WORK REQUEST:
If a line below includes the string "velocity", copy it.

(Data records)
DFT results

Compound	Space group	Case	expt.	Theory	Remark	Result
Bi1 S3 Sb1	-	free-standing 2D crystal	-	HSE06@PBE	doubtful	E_vac − E_CBM 4.96 eV
tetragonal Ca1 H4 Rb2	I4/mmm	-3% biaxial (110) strain at constant perpendicular cell length	-	DFT-r2SCAN	without LO-TO splitting	highest Γ-point phonon frequency 1248 cm⁻¹
monoclinic ordered Sc0.375In0.25Al0.375N	C2/m	C2/m ordered phase, 33% dissimilar pairs	-	PET-OMAD-S+D3(BJ) (machine-learned potential)	-	volume 10.3 Å^3/atom
trigonal ordered In1.5Ga1.5N2As	P3m1	-1% equibiaxial strain in (10-10)	-	WC	-	density of electronic states g(E) within roughly 0.4 eV on either side of the Fermi level 0.074 states/eV per atom
anhydrite II (calcium sulphate)	-	-2.4% equibiaxial strain in (001)	-	DFT-r2SCAN	-	conduction-band effective mass 0.53 m_0
tetragonal ordered SrHf0.5Ti0.5O3	P4/mmm	+3% equibiaxial strain in (001)	-	RPBE	-	volume 14.1 Å^3/atom
trigonal ordered SnS1.5Se0.5	P3m1	-	-	DFT (LDA)	-	conduction-band effective mass 0.33 m_0
tetragonal Ga5 In2 N7	I-4m2	-1.6% equibiaxial strain in (001)	-	SevenNet-0+D3(BJ) (machine-learned potential)	-	volume 12.4 Å^3/atom
ZrW2TiSi4	Pmm2	at 4 GPa	-	DFT (LDA)	-	volume 14.7 Å^3/atom
trigonal As1 Ga3 N1 P1	P3m1	-	-	DFT-PBEsol	-	formation enthalpy -0.18 eV atom⁻¹
hexagonal Ge1 Ni3 Pd3 Si2	P-6	+0.8% equibiaxial strain in (0001)	-	DFT-PBEsol	-	out-of-plane strain normal to (0001) -1.145 %
orthorhombic tritantalum pentanitride (Ta3N5)	Imm2	+1.5% equibiaxial strain in (001)	-	DFT-PBEsol	-	calculated band gap 1.24 eV
Ti2Mo2CN3	P3m1	-	-	DFT-PBE	-	formation enthalpy -0.74 eV atom⁻¹
cubic calcium sulphide (CaS)	Fm-3m	at the lattice parameters of SrS	unstrained CaS (Fm-3m): smallest direct gap = 5.34 eV	DFT-HSE06	-	calculated direct band gap 4.261 eV
cubic ordered Mg2Sn0.5Si0.5O4	F-43m	-0.8% equibiaxial strain in (001)	-	SevenNet-0 (machine-learned potential)	-	volume 10.6 Å^3/atom
tungsten(IV) selenide (WSe2)	-	free-standing 2D crystal, in-plane strain: -0.5%, biaxial	-	DFT-r2SCAN	-	E_vac − E_CBM 3.60 eV
In3AsSb2	Cm	Cm order	-	HSEsol	doubtful: it includes the strain energy of another functional's geometry	energy per atom referenced to the Imm2 atomic arrangement -0.002 meV/atom
trigonal Ge1 O8 Si2 Ti1	P3m1	at the lattice parameters of ZrGeSi2O8	-	DFT-PBEsol	-	calculated direct band gap 4.068 eV
Li3NbS4	P-43m	-	-	PET-OMat-S (machine-learned potential)	-	arithmetic mean of the Voigt and Reuss shear moduli 6.28 GPa; VRH Young's modulus 15.90 GPa; single-crystal elastic constant C11 30.41 GPa; single-crystal elastic constant C12 1.83 GPa; single-crystal elastic constant C44 3.35 GPa; ν_VRH 0.267
monoclinic O8 Ta3 W1	P2/m	-	-	DFT-PBE	-	ρ 9.983 g/cm^3; mean nearest-neighbour (NN) spacing 2.016 Å; lattice parameter a 4.997 Å; length of lattice vector b 2.842 Å; lattice constant c 10.01 Å; β (conventional cell) 90.22 degrees
monoclinic ordered NbAs0.75P0.25	C2	-0.8% equibiaxial strain in (010)	-	DFT-PBEsol	-	energy relative to the unstrained structure 2.444 meV/atom; ⟨σ∥⟩ (tension positive) -2.818 GPa
hexagonal molybdenum monophosphide (MoP)	P63/mmc	-	-	DFT (LDA)	-	electronic density of states at the Fermi level N(EF) 0.418 states/eV per atom; average Fermi velocity 6.184 10⁵ m/s
orthorhombic Ga6 N1 P5	C222	-1.2% equibiaxial strain in (001)	-	GFN1-xTB (tight binding)	-	energy relative to the unstrained structure 2.113 meV/atom; ⟨σ∥⟩ (tension positive) -1.379 GPa
orthorhombic palladium monogermanide (PdGe)	Pmma	-	-	DFT-r2SCAN	doubtful: it includes the strain energy of another functional's geometry	formation enthalpy -0.11 eV atom⁻¹
SnZnS2	P4/mmm	-	-	DFT-PBE	-	average Fermi velocity 6.881 10⁵ m/s
lithium niobate-type zinc metagermanate	-	+2% equibiaxial strain in (0001)	-	r2SCAN+D3(BJ)	-	calculated direct band gap 2.012 eV
rhombohedral BiAlO3	R3c	+2% biaxial strain in the (0001) plane	unstrained BiAlO3 (R3c): a = 5.375, c = 13.391 Å (powder); unstrained BiAlO3 (perovskite, R3c): density = 8.201 g/cm³ (from unit-cell volume)	DFT-PBEsol	-	lattice parameter a 5.467 Å; lattice constant c 13.12 Å; ρ 8.332 g/cm^3; mean nearest-neighbour (NN) spacing 1.994 Å; minimum first-shell coordination distance d_min of O 1.905 Å; distance from O to its farthest first-shell neighbor 1.985 Å
orthorhombic Ag2 Ba1 Se4 Ti1	I222	-3% biaxial (010) strain at constant perpendicular cell length	-	PET-MAD-S 1.6 (machine-learned potential)	-	energy relative to the unstrained structure 14.05 meV/atom; ⟨σ∥⟩ (tension positive) -2.949 GPa
AsSbSe3	-	sheet	-	MS2	doubtful	E_vac − E_CBM 4.54 eV
cubic SrHfO3	Pm-3m	-	SrHfO3 (orthorhombic perovskite, Pnma): shear modulus = 87.9 GPa (ceramic, 298 K, 91% dense, ultrasonic pulse-echo), Young's modulus = 220 GPa (ceramic, 298 K, 91% dense, ultrasonic pulse-echo)	PET-OMAD-S (machine-learned potential)	-	arithmetic mean of the Voigt and Reuss shear moduli 99.21 GPa; VRH Young's modulus 248.8 GPa; single-crystal elastic constant C11 355.1 GPa; single-crystal elastic constant C12 74.98 GPa; single-crystal elastic constant C44 78.53 GPa; ν_VRH 0.254
rhombohedral ordered Zn0.75Hg0.25Se0.25Te0.75	R3m	-	-	PET-OMat-S (machine-learned potential)	-	wavenumber of the lowest-lying optical phonon at the Brillouin zone centre (negative if imaginary) 23.46 cm⁻¹
Hf2Ti2S4TeSe3	-	sheet, +0.75% uniaxial strain along a shortest lattice vector	-	DFT-r2SCAN	-	calculated band gap 0.26 eV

TASK RESULT:
hexagonal molybdenum monophosphide (MoP)	P63/mmc	-	-	DFT (LDA)	-	electronic density of states at the Fermi level N(EF) 0.418 states/eV per atom; average Fermi velocity 6.184 10⁵ m/s
SnZnS2	P4/mmm	-	-	DFT-PBE	-	average Fermi velocity 6.881 10⁵ m/s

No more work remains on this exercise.